This attitude has two aspects. First, major educational innovations in Wales are ignored. For example, as a TES Cymru reader, can you recall any prime-time BBC coverage of the Welsh Assembly government’s foundation phase reform or the Welsh bac?

The second problem relates to the Blair government’s policies for England.

The BBC often reports a Department for Education and Skills policy change as if it also applies to Wales and Scotland.

A blatant example came last summer when Labour announced that most comprehensives would become specialist schools. But whether you were in Llandrindod Wells or in Tunbridge Wells, you were left with the impression that comprehensives were to be swept away across the UK, whereas the change applied only to England.
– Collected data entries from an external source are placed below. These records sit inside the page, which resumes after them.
- cubic ZrW2O8 (P213, cubic), Ir atom occupying a Zr lattice site: r²SCAN, against HSE06's band edges depth of the donor charge transition level from the CBM 3.30 eV, defect acceptor level above the valence band edge 2.58 eV, deepest defect level measured from the nearest band edge 2.58 eV
- TbBi2O4Cl (P4/mmm, tetragonal): r²SCAN+D4 mean atomic volume 16.6 Å^3/atom [observed: volume 16.63 Å³/atom (diffraction)]
- HfPd4Au4 (I4/mmm, tetragonal), (110) facet: RPBE γ_surf 0.77 J/m2
- KCu7Ga8O16 (C2/m, monoclinic), (130) facet: r2SCAN meta-GGA γ_surf 0.75 J/m2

Q: What does RPBE//r²SCAN+rVV10 give for the etch step (*O)2SiF2 + HF(g) + HF(g) → (*O)SiF3 + *OH + HF(g) (HF breaking the Si-O back bond, with a second HF as the proton's relay; once the site has reacted with 1 HF) on amorphous SiO2 surface bearing 1.4 free OH groups per square nanometer (at the Si atom initially bonded to two F (1.58, 1.58 Å) and two O (1.59, 1.60 Å), 1.60 Å bond cleaved, 1.45 nm² surface cell) (remark: r2SCAN+rVV10 missed its lab check on barriers; a lower adsorbed state, with the proton already passed, may exist; one patch of a glass that a learned potential made; one site of one small amorphous model; the surface is metastable, as it has a lower form)?
A: The activation energy from the adsorbed state is 0.84 eV.

Task: estimate the RPBE//r²SCAN+rVV10 result for the reaction O-H* + O-AlCl2* → (O)2AlCl* + HCl (later ligand exchange; following O-H* + AlCl3 → O-AlCl2* + HCl; the grafted Al is bonded to one O and one OH of the surface) on 2×1-reconstructed Si(100) with OH and H sharing each dimer and no alternation of the OH side along the row (1.18 nm² slab cell) (remark: r2SCAN+rVV10 missed its lab check on barriers).
Answer: activation barrier 0.99 eV, reverse activation barrier measured from the adsorbed final state 0.10 eV and ΔE‡_overall, largest rise from any state to a subsequent one, desorption step included 1.07 eV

Within r2SCAN, near-interfacial V_O defect with one H atom added, a-HfO2 on a-In3GaZn2O8 (a-HfO2 side of interface 1, d = 2.0 Å) (remark: one site in one model; one charge is only metastable; the passivant doesn't stay bonded at the defect; its depth differs with its charge; the same calculation in HSE06 missed its lab check) is found to have a (+3/+1) charge transition level above the VBM of amorphous In3GaZn2O8 of 1.84 eV.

{"formula": "Ga6AlP3As4", "sg": "R3m", "case": "-3% uniaxial strain along [11-20]", "xc": "AM05", "hole mass (harmonic mean over directions) [m_e]": 0.178}
{"formula": "rock-salt RbBr", "case": "at 1 GPa", "xc": "LDA", "calculated smallest direct gap [eV]": 4.455, "lab value": "RbBr (Fm-3m) at ambient pressure: optical gap = 6.6 eV (lowest absorption peak)"}
{"formula": "hexagonal WS2", "xc": "optB86b-vdW", "calculated smallest direct gap [eV]": 1.810, "lab value": "smallest direct gap = 1.97 eV (spectroscopic ellipsometry)"}
{"formula": "SiWO5", "sg": "I4mm", "case": "at 6 GPa", "xc": "PBE", "remark": "doubtful", "electron effective mass [electron masses]": 1.08}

1. Pb₃Cd₂S₅ in #12: DFT-r2SCAN me* 0.32 m_0
2. Mo₂SeTe₃ in #10, two-dimensional structure, 2L: rVV10 (remark: doubtful) me* 0.68 m_0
crystal, case, functional, remark, result
amorphous TiO2 film surface with an areal OH density of 4.1/nm², "reaction EtOH → OEt* + H* (by O-H scission; EtOH = ethanol), 1.46 nm² periodic slab, gas held at 10 Pa", transition-state theory on HSE06-D3(BJ)//r2SCAN+rVV10, r2SCAN+rVV10 missed its lab check on sticking probabilities; one patch of a glass that a learned potential made; the saddle may be that of another motion; with estimated vibrations, decadic logarithm of the rate coefficient in s⁻¹ for reaction out of the adsorbed state at 250 °C 7.6
Cl atom elimination from SiFCl upon gas-phase electron capture to leave the SiF⁻ anion, -, PBE0-D3(BJ)//ωB97X-D3(BJ), not checked against measurements, reaction threshold energy from thermochemistry at 0 K 3.65 eV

First-principles data

Calculations on the (401) surface of KTl3Se2 in C2/m with r2SCAN+rVV10 (remark: perhaps lowered by a distortion) yield a surface energy σ of 0.25 J m⁻².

Simulation summary

Formula, Symmetry, Functional, Energy of formation [eV/atom]
VPd9Zn2, "P4/mmm, no. 123", r²SCAN, -0.33
ordered Hf0.25Zr0.75Se2, "R-3m, no. 166", r2SCAN+rVV10, -1.55
RbLa2CuSe3S, Cmcm, r2SCAN+rVV10, -1.85
AgCuScF6, "C2/c, no. 15", r2SCAN+U, -2.73
CsEuTaS4, "P21/m, no. 11", r2SCAN+rVV10, -1.69
CsHgSbCl6, P312, r2SCAN+rVV10, -1.26
LaMg4Ru, "Pmma, no. 51", r²SCAN, -0.16
Rh4IrAl5, "P4/mmm, no. 123", r²SCAN, -1.14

Simulation summary

FeIr$_2$Zn [P4/mmm], +1% biaxial strain in the (001) plane; r²SCAN+SOC; density of states within about 0.4 eV of the Fermi level: 0.682 states/eV per atom; largest spin moment on one atom: 2.982 μB; largest orbital moment on one atom, in size: 0.091 μB
NbO [P$\bar{6}$m2]; DFT-PBEsol; volume: 10.9 Å³/atom; vs experimental value: NbO (Pm-3m): volume = 12.44 Å³/atom (diffraction)
CaSc$_2$Pt$_3$ [P4/mmm]; PET-OMat-S (machine-learned potential); volume: 19.3 Å³/atom
RuCoSi [P4/nmm], +1.5% biaxial strain in the (001) plane; DFT-PBEsol; lattice constant a: 3.561 Å; lattice constant c: 5.741 Å; density: 8.579 g/cm³; mean distance to the nearest neighbour: 2.311 Å; shortest distance from Co to its first shell of neighbours: 2.303 Å; longest distance from Co to its first shell of neighbours: 2.643 Å
Ca$_3$STe$_2$ [P$\bar{3}$m1]; DFT-r2SCAN; mean electron effective mass: 0.39 m_e
CrGaB$_2$O$_6$ [R$\bar{3}$], +2.25% uniaxial strain along [0001], other dimensions held; DFT-HSE06; largest spin moment on one atom: 2.889 μB
beta-HgS [F$\bar{4}$3m], +2.4% uniaxial strain along [110]; SevenNet-l3i5 (machine-learned potential); energy relative to the unstrained cell: 1.868 meV/atom; uniaxial stress, positive in tension: 0.929 GPa
Sr$_2$CoB$_2$O$_6$ [C2/m], -1.5% biaxial strain in the (001) plane; PET-OMat-S (machine-learned potential); energy relative to the unstrained cell: 4.167 meV/atom; mean in-plane stress, positive in tension: -3.876 GPa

Since the 2001 general election, the Welsh Assembly government has been developing education policies quite different from those pursued in England. Thus when licence-payers in any part of the UK listen to such BBC programmes as Today, they are entitled to know that the Welsh Assembly government has rejected specialist schools. Similarly, the Assembly’s foundation-phase reform merits coverage as an internationally-important initiative on early-years education.

By such neglect the BBC is helping to create new stereotypes about Wales.

For example, it suits New Labour to cultivate the image of a Blairite educational revolution taking England’s schools to world-class standards, while beyond the Severn is a benighted country sunk in Old Labourism: impervious to modernisation, and indifferent to choice.

The election presents a real challenge for the BBC to reflect properly the educational diversity and vibrancy created by devolved government. In the 21st century, we really do not need a new version of “For Wales, see England” purveyed by the world’s greatest news broadcasting organisation.